Review Summary: Chthonic delve into their oriental sound and past influences and arise all the stronger for it1 of 1 thought this review was well written
Taiwanese black metal act Chthonic
raise no small amount of debate within the metal community, with their opus Seediq Baalle
released in 2005 they established themselves as a band capable of releasing truly great black metal. Since then they have been on rough terrian, with their follow up albums Mirror of Retribution
and Takasago Army
gaining them equal measures of praise and criticism, with fans eagerly awaiting the moment they would match their great Seediq Bale
once more. Well, with Bu-Tik
they have finally managed to come close, albeit with a new sound entirely.
On this album, Chthonic have thrown everything that they have at the listener, there are no slow songs on this, no instrumental breaks, the only instrumentals been the beginning and the end of the album, this is extreme metal as it was meant to be, fast and pounding, not letting up until the listener is either wrapped up in its brutal embrace, never going back, or is lying unconscious on the floor. The production is crisp, allowing all the elements making up the sound to be heard (save the bass unfortunately) and the song structure is varied across the album, adding variety and inspiration to a genre that can occasionally be found wanting in these areas.
What Chthonic have managed to accomplish on this album is a wondrous blend of all the different aspects that make up their sound, from the oriental erhu and other influences from their native Taiwan, to the Cradle of Filth
symphonic elements, to the thrash/death/black metal sounds that they have developed since the beginning. All of these different elements, combined with the powerful and ranged vocals of Freddy Lim and the almost obligatory lyrics about Taiwans messy history, they bring these all together in a form that has not been seen since Seediq Bale
. This sound is what has made, and continues to make Chthonic so unique amongst the extreme metal world, and without this, you get the result of Mirror of Retribution
which, whilst not a bad album, is not what is wanted from Chthonic.

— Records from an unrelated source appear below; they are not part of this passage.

Relaxed structures from a DFT study of an adlayer of atomic F on Si-terminated Mo5Si3(110)

They can include metastable forms and reference structures, such as a clean host or a free molecule. Learned potentials proposed many of the starting structures, and made any amorphous part.

A slab (FMo30Si24), relaxed in rev-vdW-DF2 with the first 21 atoms held:
55
Lattice="10.0396 0 0 -0.743 10.012 0 0 0 22.5" pbc="T T F"
Si 9.141 0.834 6
Si 7.344 2.503 6
Si 5.547 4.172 6
Si 3.75 5.84 6
Si 1.953 7.509 6
Si 0.156 9.178 6
Mo 6.842 0.161 7.01
Mo 1.4 1.508 7.01
Mo 3.248 3.498 7.01
Mo 7.846 4.845 7.01
Mo -0.346 6.835 7.01
Mo 4.251 8.183 7.01
Si 4.121 0.834 7.129
Si 0.527 4.172 7.129
Si 6.973 7.509 7.129
Mo 8.93 2.409 8.058
Mo 5.758 2.597 8.058
Mo 5.335 5.746 8.058
Mo 2.164 5.935 8.058
Mo 1.741 9.083 8.058
Mo 8.61 9.272 8.058
Mo 5.009 0.01 9.405
Si 0.779 0.838 9.388
Si 7.471 0.839 9.381
Mo 3.233 1.66 9.444
Mo 1.416 3.346 9.444
Si 3.87 4.168 9.388
Si 7.218 4.166 9.38
Mo -0.361 4.996 9.405
Mo 7.853 6.692 9.428
Si 0.284 7.512 9.38
Si 3.621 7.506 9.381
Mo 6.092 8.326 9.428
Mo 8.973 2.413 10.745
Mo 5.716 2.593 10.744
Mo 5.336 5.746 10.727
Mo 2.162 5.891 10.745
Mo 1.743 9.127 10.744
Mo 8.61 9.272 10.726
Mo 6.861 0.155 11.729
Mo 7.827 4.85 11.728
Mo -0.353 6.854 11.729
Mo 4.258 8.165 11.728
Si 4.226 0.738 11.773
Mo 1.428 1.536 11.848
Mo 3.222 3.469 11.848
Si 0.421 4.27 11.773
Si 6.972 7.509 11.843
Si 7.344 2.503 12.746
Si 1.953 7.509 12.746
Si 9.129 0.827 12.777
Si 5.559 4.179 12.778
Si 3.756 5.853 12.777
Si 0.15 9.165 12.778
F 2.321 2.506 13.503

A slab (FMo30Si24), relaxed in rev-vdW-DF2 with the first 21 atoms held:
55
Lattice="10.0396 0 0 -0.743 10.012 0 0 0 22.5" pbc="T T F"
Si 9.141 0.834 6
Si 7.344 2.503 6
Si 5.547 4.172 6
Si 3.75 5.84 6
Si 1.953 7.509 6
Si 0.156 9.178 6
Mo 6.842 0.161 7.01
Mo 1.4 1.508 7.01
Mo 3.248 3.498 7.01
Mo 7.846 4.845 7.01
Mo -0.346 6.835 7.01
Mo 4.251 8.183 7.01
Si 4.121 0.834 7.129
Si 0.527 4.172 7.129
Si 6.973 7.509 7.129
Mo 8.93 2.409 8.058
Mo 5.758 2.597 8.058
Mo 5.335 5.746 8.058
Mo 2.164 5.935 8.058
Mo 1.741 9.083 8.058
Mo 8.61 9.272 8.058
Mo 5.001 0.017 9.426
Si 0.788 0.825 9.381
Si 7.464 0.834 9.376
Mo 3.242 1.651 9.439
Mo 1.405 3.354 9.44
Si 3.86 4.181 9.381
Si 7.224 4.172 9.376
Mo -0.353 4.989 9.426
Mo 7.861 6.697 9.426
Si 0.301 7.519 9.381
Si 3.605 7.499 9.381
Mo 6.083 8.321 9.426
Mo 8.944 2.427 10.724
Mo 5.742 2.579 10.724
Mo 5.365 5.754 10.71
Mo 8.579 9.263 10.709
Mo 2.135 5.908 10.785
Mo 1.77 9.109 10.785
Mo 6.832 0.153 11.735
Mo 1.402 1.527 11.735
Mo 3.246 3.478 11.736
Mo 7.856 4.853 11.735
Mo -0.39 6.823 11.71
Mo 4.294 8.194 11.711
Si 6.971 7.509 11.845
Si 4.13 0.827 11.856
Si 0.518 4.179 11.856
Si 9.136 0.841 12.747
Si 5.552 4.164 12.748
Si 3.824 5.853 12.729
Si 0.081 9.164 12.727
Si 7.343 2.503 12.751
Si 1.951 7.509 12.808
F 1.953 7.508 14.443

A slab (F4Mo30Si24), relaxed in rev-vdW-DF2 with the first 21 atoms held:
58
Lattice="10.0396 0 0 -0.743 10.012 0 0 0 22.5" pbc="T T F"
Si 9.141 0.834 6
Si 7.344 2.503 6
Si 5.547 4.172 6
Si 3.75 5.84 6
Si 1.953 7.509 6
Si 0.156 9.178 6
Mo 6.842 0.161 7.01
Mo 1.4 1.508 7.01
Mo 3.248 3.498 7.01
Mo 7.846 4.845 7.01
Mo -0.346 6.835 7.01
Mo 4.251 8.183 7.01
Si 4.121 0.834 7.129
Si 0.527 4.172 7.129
Si 6.973 7.509 7.129
Mo 8.93 2.409 8.058
Mo 5.758 2.597 8.058
Mo 5.335 5.746 8.058
Mo 2.164 5.935 8.058
Mo 1.741 9.083 8.058
Mo 8.61 9.272 8.058
Mo 4.99 0.009 9.42
Si 0.748 0.824 9.384
Si 7.495 0.843 9.383
Mo 3.252 1.66 9.42
Mo 1.407 3.339 9.397
Si 3.894 4.186 9.385
Si 7.201 4.169 9.386
Mo -0.352 5.002 9.436
Mo 7.851 6.679 9.438
Si 0.299 7.512 9.385
Si 3.607 7.495 9.384
Mo 6.093 8.343 9.395
Mo 8.928 2.475 10.785
Mo 5.761 2.563 10.767
Mo 5.365 5.777 10.788
Mo 2.137 5.906 10.785
Mo 1.739 9.117 10.767
Mo 8.611 9.205 10.788
Mo 6.83 0.17 11.705
Mo 1.412 1.502 11.706
Mo 3.262 3.47 11.71
Mo 4.236 8.212 11.709
Si 0.635 4.072 11.773
Mo 7.867 4.883 11.794
Mo -0.362 6.794 11.793
Si 6.859 7.616 11.77
Si 4.121 0.835 11.857
Si 9.142 0.835 12.709
Si 5.53 4.155 12.725
Si 1.969 7.525 12.727
Si 3.75 5.84 12.84
Si 7.346 2.504 12.867
Si 0.154 9.178 12.864
F 8.76 5.854 13.455
F 7.35 2.503 14.498
F 3.751 5.842 14.471
F 0.148 9.176 14.495

A slab (F4Mo30Si24), relaxed in rev-vdW-DF2 with the first 21 atoms held:
58
Lattice="10.0396 0 0 -0.743 10.012 0 0 0 22.5" pbc="T T F"
Si 9.141 0.834 6
Si 7.344 2.503 6
Si 5.547 4.172 6
Si 3.75 5.84 6
Si 1.953 7.509 6
Si 0.156 9.178 6
Mo 6.842 0.161 7.01
Mo 1.4 1.508 7.01
Mo 3.248 3.498 7.01
Mo 7.846 4.845 7.01
Mo -0.346 6.835 7.01
Mo 4.251 8.183 7.01
Si 4.121 0.834 7.129
Si 0.527 4.172 7.129
Si 6.973 7.509 7.129
Mo 8.93 2.409 8.058
Mo 5.758 2.597 8.058
Mo 5.335 5.746 8.058
Mo 2.164 5.935 8.058
Mo 1.741 9.083 8.058
Mo 8.61 9.272 8.058
Mo 4.997 0.021 9.439
Si 0.77 0.823 9.38
Si 7.471 0.846 9.38
Mo 3.245 1.648 9.438
Mo 1.408 3.354 9.431
Si 7.189 4.138 9.376
Si 3.885 4.176 9.38
Mo -0.358 4.993 9.407
Mo 7.857 6.688 9.408
Si 0.311 7.542 9.376
Si 3.614 7.505 9.38
Mo 6.091 8.327 9.431
Mo 8.946 2.447 10.737
Mo 5.373 5.765 10.737
Mo 2.127 5.915 10.737
Mo 8.593 9.233 10.737
Mo 5.722 2.558 10.859
Mo 1.777 9.122 10.859
Mo 6.843 0.123 11.706
Mo 1.399 1.546 11.707
Mo 3.21 3.497 11.707
Mo 7.87 4.872 11.672
Mo -0.37 6.809 11.672
Mo 4.29 8.184 11.706
Si 4.121 0.835 11.873
Si 0.509 4.189 11.852
Si 6.99 7.493 11.852
Si 9.142 0.833 12.679
Si 3.751 5.839 12.678
Si 7.407 2.517 12.812
Si 5.558 4.234 12.812
Si 1.943 7.445 12.812
Si 0.094 9.162 12.812
F 7.464 2.495 14.437
F 5.533 4.286 14.437
F 1.969 7.39 14.437
F 0.041 9.183 14.437

A slab (F4Mo30Si24), relaxed in rev-vdW-DF2 with the first 21 atoms held:
58
Lattice="10.0396 0 0 -0.743 10.012 0 0 0 22.5" pbc="T T F"
Si 9.141 0.834 6
Si 7.344 2.503 6
Si 5.547 4.172 6
Si 3.75 5.84 6
Si 1.953 7.509 6
Si 0.156 9.178 6
Mo 6.842 0.161 7.01
Mo 1.4 1.508 7.01
Mo 3.248 3.498 7.01
Mo 7.846 4.845 7.01
Mo -0.346 6.835 7.01
Mo 4.251 8.183 7.01
Si 4.121 0.834 7.129
Si 0.527 4.172 7.129
Si 6.973 7.509 7.129
Mo 8.93 2.409 8.058
Mo 5.758 2.597 8.058
Mo 5.335 5.746 8.058
Mo 2.164 5.935 8.058
Mo 1.741 9.083 8.058
Mo 8.61 9.272 8.058
Mo 5.01 0.01 9.4
Si 0.742 0.805 9.392
Si 7.5 0.837 9.385
Mo 3.229 1.66 9.422
Mo 1.407 3.337 9.423
Si 3.879 4.187 9.383
Si 7.227 4.168 9.379
Mo -0.35 5.007 9.403
Mo 7.846 6.694 9.433
Si 0.287 7.529 9.389
Si 3.602 7.498 9.38
Mo 6.098 8.327 9.422
Mo 5.714 2.597 10.701
Mo 8.962 2.434 10.791
Mo 5.35 5.774 10.787
Mo 2.173 5.866 10.78
Mo 1.748 9.131 10.762
Mo 8.582 9.239 10.866
Mo 6.816 0.162 11.706
Mo 7.842 4.867 11.717
Mo -0.342 6.831 11.714
Mo 4.264 8.194 11.699
Si 4.203 0.764 11.765
Mo 1.446 1.543 11.768
Mo 3.24 3.44 11.801
Si 0.431 4.266 11.753
Si 6.964 7.52 11.867
Si 7.254 2.485 12.72
Si 5.555 4.122 12.744
Si 1.966 7.491 12.703
Si 9.149 0.906 12.829
Si 0.219 9.194 12.843
Si 3.766 5.843 12.851
F 2.272 2.543 13.453
F 9.107 0.986 14.452
F 3.808 5.844 14.482
F 0.258 9.163 14.468

A slab (F4Mo30Si24), relaxed in rev-vdW-DF2 with the first 21 atoms held:
58
Lattice="10.0396 0 0 -0.743 10.012 0 0 0 22.5" pbc="T T F"
Si 9.141 0.834 6
Si 7.344 2.503 6
Si 5.547 4.172 6
Si 3.75 5.84 6
Si 1.953 7.509 6
Si 0.156 9.178 6
Mo 6.842 0.161 7.01
Mo 1.4 1.508 7.01
Mo 3.248 3.498 7.01
Mo 7.846 4.845 7.01
Mo -0.346 6.835 7.01
Mo 4.251 8.183 7.01
Si 4.121 0.834 7.129
Si 0.527 4.172 7.129
Si 6.973 7.509 7.129
Mo 8.93 2.409 8.058
Mo 5.758 2.597 8.058
Mo 5.335 5.746 8.058
Mo 2.164 5.935 8.058
Mo 1.741 9.083 8.058
Mo 8.61 9.272 8.058
Mo 5.01 0.012 9.4
Si 0.758 0.832 9.384
Si 7.471 0.856 9.389
Mo 1.42 3.348 9.433
Si 7.181 4.13 9.389
Si 3.903 4.165 9.39
Mo -0.363 4.993 9.397
Mo 7.848 6.68 9.411
Si 0.296 7.533 9.376
Si 3.627 7.513 9.377
Mo 6.105 8.331 9.428
Mo 3.24 1.655 9.45
Mo 2.155 5.906 10.695
Mo 8.966 2.42 10.761
Mo 5.342 5.767 10.774
Mo 1.762 9.137 10.82
Mo 8.616 9.236 10.76
Mo 5.704 2.568 10.896
Mo 6.887 0.121 11.72
Mo 7.862 4.877 11.683
Mo -0.357 6.816 11.695
Mo 4.278 8.163 11.716
Si 4.27 0.702 11.768
Mo 1.4 1.568 11.789
Mo 3.16 3.515 11.793
Si 0.45 4.248 11.789
Si 6.991 7.495 11.854
Si 9.138 0.801 12.728
Si 3.666 5.843 12.747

Each member manages to play their part perfectly, with only guitarist Jesse Liu managing to produce fast and brutal riffs and occasional solo that doesn't let up for the entirety of the albums duration. The drums are brutal, fast double bass pedalling and symbol crashes are to be expected a lot. The symphonic side of the band is provided by keyboardist and synthesiser player CJ who manages to add elements of atmosphere and oriental music to the maelstrom around it through his work, combine this with the erhu from Freddy and the other elements of experimentation, that are more present on this album than on any other and you have a unique sound that is instantly recognisable as Chthonic, bringing in new instruments to the mix to draw even more from their homeland than ever before, a prime example of this sound is on new anthem Defenders of Bu-Tik Palace
and great track Rage of My Sword
. The vocal department provided by Freddy Lim is on top form, with his unique brand of high scream piercing through each song, thankfully it is employed more than on previous outing Takasago Army
which had it on the back, this is not to say that his low, almost death metal growls are bad, they are powerful and provide a good contrast to the highs, and are used wonderfully on this album to punctuate important moments, tempo changes and choral moments, Defenders
again been a good example of this. It is unfortunate that Doris Yeh's bass parts are masked by the sound, only occasionally braking through to throw a moment of heaviness at you.
If listeners were wanting a return to the sound of Seediq Bale
on this album, then they will unfortunately be left wanting, what you have here is the sound of a band evolving once more. Chthonic are entering a new stage of extreme metal, keeping their influences close to heart and drawing them in like air to the lungs, but at the same time they are reaching up, picking new fruit from the tree, and it is bearing sweet results. Bu-Tik
is a must listen for anyone who enjoys oriental sounds, or has enjoyed the newer sounds of Chthonic. If this album shows anything, it is that Chthonic have much more to bring to the table.